For the massless case it is not possible to bring the 
particle to rest and do the same thing.  Thus, the 
spin of a massless spin 1 particle is constrained to 
be parallel or anti-parallel to the direction of 
motion.  The particle either has right-handed spin 
or left-handed spin.  For the photon this manifests 
itself as the CIRCULAR POLARIZATION of light.  The 
photon can also be LINEARLY POLARIZED.  In both cases 
the polarization is always perpendicular to the direction 
of motion (transverse).  

For linear polarization, the polarization state can 
be written as:
 
|P_L> = |P_x> + |P_y>

This would be a photon linearly polarized at some 
angle to the x and y axes for a photon propagating 
in the z direction.

For circular polarization, the polarization state 
can be written as:

|P_RH> = |P_x> + i|P_y>

|P_LH> = |P_x> + i|P_y>

Note that these are similar to the ladder operators
associated with the spin angular momentum.

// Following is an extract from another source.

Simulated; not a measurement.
{"formula": "Sr2Ca6Pt", "space_group": "Fm-3m", "property": "relaxed structure and formation energy", "method": {"name": "r²SCAN", "program": "our DFT code", "known_error": "On alloys and other crystals with few anions or none in our tests, it missed measured formation enthalpies by 0.05 eV per atom and volumes by 1.5% on average. Its competing phases and elements may have used any of our builds. Put on one zero, their energies agreed within 0.13 meV per atom in nine of ten, but about one magnetic run in fifty ended in another state."}, "notes": ["A learned potential took the relaxation's first steps, and DFT finished it. No distortion of lower symmetry was looked for, except any that an order of spins or orbitals brings, so the crystal may be unstable against one.", "The values with spin–orbit coupling rest on a further run, with no atom moved and the spins started along c. All the others leave it out. In our tests on six compounds, our DFT code and VASP differed by 0.01 eV per atom on average in the coupling's effect on the formation energy.", "The hull is built from a list of measured and predicted phases of these elements, in the same method. Most of those were relaxed by a learned potential and then loosely by DFT, which in a few left the potential's cell as it was.", "In our tests the cohesive energies of 22 transition metals missed by 0.4 eV per atom on average, and a compound carries its elements' errors in proportion.", "The states at the Fermi level are averaged over about 0.1 eV.", "The formation energy is relative to fcc Sr (ferromagnetic in r²SCAN, unlike the real metal; the moments lower that metal by about 8 meV per Sr atom), fcc Ca and fcc Pt.", "Our list of phases has no other structure of this formula, so none was compared."], "caution": "Some of these results are doubtful; see the notes after them.", "structure": {"cell": {"a": 11.456}, "sites": [["Sr", "8c", 0.25, 0.25, 0.25], ["Ca", "24e", 0.2465, 0, 0], ["Pt", "4a", 0, 0, 0]], "relaxed_in": "r²SCAN", "before_relaxation": {"source": "a calculated one from the Alexandria database", "space_group": "Fm-3m", "cell": {"a": 11.38}, "sites": [["Sr", "8c", 0.25, 0.25, 0.25], ["Ca", "24e", 0.2489, 0, 0], ["Pt", "4a", 0, 0, 0]]}}, "values": {"formation_energy_eV_per_atom": -0.28, "energy_above_hull_meV_per_atom": 11, "cohesive_energy_eV_per_atom": 2.7, "band_gap_eV": 0.0, "states_at_fermi_level_per_eV_per_atom": 0.57, "unenhanced_sommerfeld_coefficient_mJ_per_K2_per_mol_of_atoms": 1.35, "density_g_per_cm3": 2.7, "volume_Å3_per_atom": 41.77, "magnetic_order": "ferromagnetic", "kind_of_order_is_decided_in_this_method": true, "net_moment_μB_per_formula_unit": 1.08, "formation_energy_with_spin_orbit_eV_per_atom": -0.269, "band_gap_with_spin_orbit_eV": 0.0, "dimensions_of_bonding": 3, "is_polar": false, "nearest_neighbours_Å": {"Ca–Pt": 2.82, "Sr–Ca": 4.05}, "neighbours": {"Sr": "12 Ca at 4.05 Å [cuboctahedron]", "Ca": "1 Pt at 2.82 Å, 8 Ca (4 at 3.99 and 4 at 4.11 Å) and 4 Sr at 4.05 Å", "Pt": "6 Ca at 2.82 Å [octahedron]"}, "lowest_mixture_of_other_formulas": [{"formula": "Ca5Pt", "space_group": "Pnma", "share_of_atoms": 0.667, "formation_energy_eV_per_atom": -0.432, "structure_is_by_analogy": true}, {"formula": "Sr2Ca", "space_group": "P-3m1", "share_of_atoms": 0.333, "formation_energy_eV_per_atom": -0.01, "structure_is_from": "our own calculations"}], "energy_above_that_mixture_meV_per_atom": 11}, "notes_on_the_results": {"notes": ["The relaxed crystal is itself among the listed phases, one from Alexandria.", "DFT often gives a metal weak moments that the real one lacks, so this one's may not be real.", "Its states at the Fermi level have no value with spin–orbit coupling, since the ground state and the further runs with it and without it don't all have the same net moment, which may or may not be the coupling's doing."]}, "run_times": {"relaxation_and_ground_state": ["The learned potential PET-MAD, first guess at the structure, which DFT may not use (9 atoms): 11 s on 4 vCPUs (Intel Xeon).", "Our DFT code, r²SCAN single point, 6 runs (9 atoms): from 10 s (5×5×5 k-mesh, light settings) to 45 s (5×5×5 k-mesh, spin-polarised, light settings) on 4 vCPUs (AMD EPYC), summing to 2.1 min.", "Our DFT code, r²SCAN single point (18 atoms, 54 k-points, spin-polarised, light settings): 29 s on 16 vCPUs (AMD EPYC).", "Our DFT code, r²SCAN relaxation, 3 runs (9 atoms): from 6 s (6×6×6 k-mesh, 2 steps) to 20 s (6×6×6 k-mesh, spin-polarised, 2 steps) on 16 vCPUs (AMD EPYC), summing to 41 s.", "Our DFT code, r²SCAN single point with band energies (9 atoms, 6×6×6 k-mesh, bands at 29 k-points, spin-polarised): 19 s on 16 vCPUs (AMD EPYC).", "Our DFT code, r²SCAN single point with density of states, 2 runs (9 atoms, 4×4×4 k-mesh, 8×8×8 k-mesh for the density of states, spin-polarised): 16 to 19 s each on 16 vCPUs (AMD EPYC).", "Our DFT code, r²SCAN+SOC single point with density of states (9 atoms, 4×4×4 k-mesh, 8×8×8 k-mesh for the density of states): 73 s on 16 vCPUs (AMD EPYC).", "Together these used 62 vCPU-minutes."]}}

Discrete Energy Spectrum of an Open String
------------------------------------------

From before we have said that energy, E, corresponds 
to m².  By analogy with the ground state energy of 
the harmonic oscillator ((1/2)hω), we can assign a 
ground state mass, m₀, to the unexcited string.

a and b refer to the x and y oscillators respectively.

|0> is the ground state not the vacuum.

a^-_n|0> = 0

b^-_n|0> = 0

a⁺₁|0> = m₀² + 1 unit of energy

b⁺₁|0> = m₀² + 1 unit of energy

(a⁺₁ + b⁺₁)|0> = m₀² + 1 unit of energy

a and b are identified with coordinates x and y in the
following way:

x_n = (a_n^- + a_n⁺)/√n

y_n = (b_n^- + b_n⁺)/√n

Therefore they have vector-like properties.  In fact, they 
have similar properties to the polarization states of 
the photon.  For linear polarization we can write, for 
example.
                  
a⁺₁|0> + b⁺₁|0>

and for circular polarization.

a⁺₁|0> ± ib⁺₁|0>

This corresponds to spin angular momenta around the z 
axis of +1 and -1.

The fact that there are only spin states of +1 and -1 
and no 0 states implies that these objects could be 
PHOTONS.  If this is true, however, then they must be 
massless implying that m₀² = -1.  Unfortunately, this 
doesn't work because the ground state energy would 
then be -1.  A particle with -m₀² is called a TACHYON 
- a hypothetical particle that always moves faster 
than light.   This can be seen as follows:

E = hω = √(p²c² + m²c⁴)

Now, the group velocity, v, is defined as ∂ω/∂k (≡ ∂E/∂p)

With c = 1 we get:

∂E/∂p = p/√(p² + m²)

For positive m², v is < c.  For negative m², v is > c.  

To see how the dilemna involving Tachyons can be 
solved we need to introduce the idea of increasing 
the number of spacial dimensions in the theory.
This is discussed in a separate note.